Look through the records and copy each line that has "cubic" in it.

··· DATA SECTION

First-principles data

With hybrid DFT (HSE06), we obtain for trigonal CaMn₂P₂ (P3̄m1, #164) a net spin moment of 2.00 μB per atom.
Calculations on tetragonal ScTiGe (P4/nmm, #129) with PET-OMat-S (machine-learned potential) yield a mean atomic volume of 18.7 Å³/atom.
With r2SCAN+D3(BJ), we obtain for trigonal Ga₄Te₃Se (P3m1, #156) a cell length a of 3.998 angstrom, a unit-cell edge length c of 16.74 angstrom, a mass density of 5.306 g/cc, a ⟨dNN⟩ of 2.521 angstrom, a shortest Te–X distance (X in the first shell) of 2.641 angstrom and a longest Te–neighbour distance in the first coordination sphere of 2.644 angstrom.
With PBEsol+D3(BJ), we obtain for trigonal InAu₂ZnAl (P3m1, #156) a mean atomic volume of 18.3 Å³/atom.
With HISS, we obtain for cubic perovskite SrFeO3 (Pm-3m) a net spin moment of 0.80 μB per atom. As measured, it has a saturation moment per atom of 0.7 μB (in a saturating field, 4 K, pulsed-field magnetization along [111]).
With DFT (LDA), we obtain for Na2AgAuF8 (Fmmm) a mean atomic volume of 12.4 Å³/atom.
With hybrid DFT (HSE06), we obtain for tetragonal Sn₃PbS₈ (P422, #89) a density of states within about 0.4 eV of the Fermi energy of 0.025 states/eV per atom.
Calculations on 3R-niobium disulfide (+2.25% shear deformation between [112̄0] and [11̄00]) with r2SCAN+D3(BJ) yield a min. optical phonon freq. at Γ (imag. as negative) of 217.9 cm-1.
Calculations on ZrNbV4 (F-43m) with DFT-PBEsol yield a min. optical phonon freq. at Γ (imag. as negative) of 172.2 cm-1.
Calculations on MgAg4P2 (P42/mnm) with DFT (r2SCAN) (remark: without LO-TO splitting) yield an ω_max(Γ) of 391 cm-1.
Calculations on trigonal In₂PAs (P3m1, #156) ((0001) plane strained biaxially by +2.4%) with DFT-PBEsol yield an energy difference ΔE with respect to the unstrained lattice of 11.67 meV per atom and a direction-averaged in-plane stress σip (positive for tension) of 2.799 GPa.
Calculations on cubic RhSi₂ (Fm3̄m, #225) with MS-B86bl yield a density of states within about 0.4 eV of the Fermi energy of 0.323 states/eV per atom.
Calculations on hexagonal Ti₂AlN (P6₃/mmc, #194) (+2% axial strain in the [11̄00] direction) with DFT-PBEsol yield a density of states within about 0.2 eV of the Fermi energy of 0.470 states/eV per atom, an energy difference ΔE with respect to the unstrained lattice of 4.491 meV per atom and a tension-positive uniaxial stress of 5.587 GPa.
With DFT-PBEsol, we obtain for orthorhombic Mo₆B₃C (Amm2, #38) (ε_biax = -1.5% in the (001) plane, all other strains zero) a density of states within about 0.2 eV of the Fermi energy of 0.476 states/eV per atom, an energy difference ΔE with respect to the unstrained lattice of 11.97 meV per atom and a direction-averaged in-plane stress σip (positive for tension) of -12.03 GPa.
With DFT (r2SCAN), we obtain for Zr2S (P63/mmc) (+1.5% uniaxial strain along [0001], other dimensions held) a density of states within about 0.2 eV of the Fermi energy of 0.422 states/eV per atom, an energy difference ΔE with respect to the unstrained lattice of 3.833 meV per atom and a tension-positive uniaxial stress of 3.852 GPa.
With PET-OMat-S (machine-learned potential), we obtain for tetragonal TaPt₂Al (P4/mmm, #123) a polycrystalline shear modulus in the Voigt-Reuss-Hill approximation of 78.81 GPa, a Young's modulus E in the Hill approximation of 210.2 GPa, an elastic modulus C11 of 309.5 GPa, an elastic modulus C12 of 142.7 GPa, an elastic modulus C13 of 179.8 GPa and an elastic modulus C33 of 273.6 GPa.
Calculations on tetragonal Ba₂Ca₄P₂SbAs (I4mm, #107) with SCAN yield a hole effective mass (harmonic mean over directions) of 1.787 mₑ and a BaCa₂PSb–BaCa₂PAs mixing energy (P4mm endmembers as reference) of 1.399 meV per atom.
Calculations on Pd2Si (P4/nmm) with MACE-MPA-0 (machine-learned potential) yield a polycrystalline shear modulus in the Voigt-Reuss-Hill approximation of 33.29 GPa, a Young's modulus E in the Hill approximation of 93.60 GPa, an energy per atom referenced to the P6̄2m structure of 73.07 meV per atom, a VRH Poisson's ratio of 0.406, an aggregate compressional wave velocity VP of 4.851 km s⁻¹ and an isotropic aggregate VS of 1.929 km s⁻¹.
Calculations on orthorhombic Al₃As₂N (Cmc2₁, #36) with DFT-PBEsol yield an E_form of -0.66 eV per atom.
With DFT (r2SCAN), we obtain for tetragonal Ba₂NiAgN (P4/mmm, #123) an E_form of -0.42 eV per atom.
Calculations on trigonal ScInN₂ (P3m1, #156) (-4.5% axial strain in the [11̄00] direction) with hybrid DFT (HSE06) yield a computed bandgap of 2.28 eV.
With DFT (r2SCAN), we obtain for monoclinic K₂ThCu₂S₄ (C2/m, #12) ((100) plane strained biaxially by +0.5%) an energy difference ΔE with respect to the unstrained lattice of 0.306 meV per atom and a direction-averaged in-plane stress σip (positive for tension) of 0.417 GPa.
With MACE-MPA-0 (machine-learned potential), we obtain for Ti2NiAu (P4mm) (-1.2% biaxial strain in the (100) plane) a mean atomic volume of 15.1 Å³/atom.
Calculations on Hf2TiZr6Ag3 (Cmmm) with r2SCAN+SOC yield a density of states within about 0.4 eV of the Fermi energy of 0.829 states/eV per atom.
Calculations on YIrCoO6 (P312) with DFT-PBEsol (remark: not the ground state; without LO-TO splitting) yield an ω_max(Γ) of 703 cm-1.
Calculations on rhombohedral NaAg₂GaCl₆ (R3, #146) (with the lattice vectors of NaAg₂InCl₆) with RS-DDH yield a computed Eg (direct) of 4.526 eV.
Calculations on orthorhombic BaPb₂O₃ (Immm, #71) with hybrid DFT (HSE06) (remark: without LO-TO splitting) yield an ω_max(Γ) of 309 cm-1.
With SOGGA11, we obtain for monoclinic VW (P2₁/m, #11) a mean atomic volume of 15.1 Å³/atom.
With DFT (r2SCAN), we obtain for HfAu2 (P6/mmm) (on the lattice of HfCu2) a min. optical phonon freq. at Γ (imag. as negative) of -36.30 cm-1.
Calculations on monoclinic LuYTa₂O₈ (P2, #3) with DFT (r2SCAN) (remark: without LO-TO splitting) yield an ω_max(Γ) of 818 cm-1.
With DFT (r2SCAN), we obtain for orthorhombic SnGe₃Si₆ (Imm2, #44) a longest Ge–neighbour distance in the first coordination sphere of 2.579 angstrom.
With DFT-PBEsol, we obtain for rhombohedral InGa₄P₃Sb₂ (R3m, #160) (with the lattice vectors of InGa₄As₃Sb₂) a min. optical phonon freq. at Γ (imag. as negative) of 38.30 cm-1.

······

▸ **REPLY**:
With HISS, we obtain for cubic perovskite SrFeO3 (Pm-3m) a net spin moment of 0.80 μB per atom. As measured, it has a saturation moment per atom of 0.7 μB (in a saturating field, 4 K, pulsed-field magnetization along [111]).
Calculations on cubic RhSi₂ (Fm3̄m, #225) with MS-B86bl yield a density of states within about 0.4 eV of the Fermi energy of 0.323 states/eV per atom.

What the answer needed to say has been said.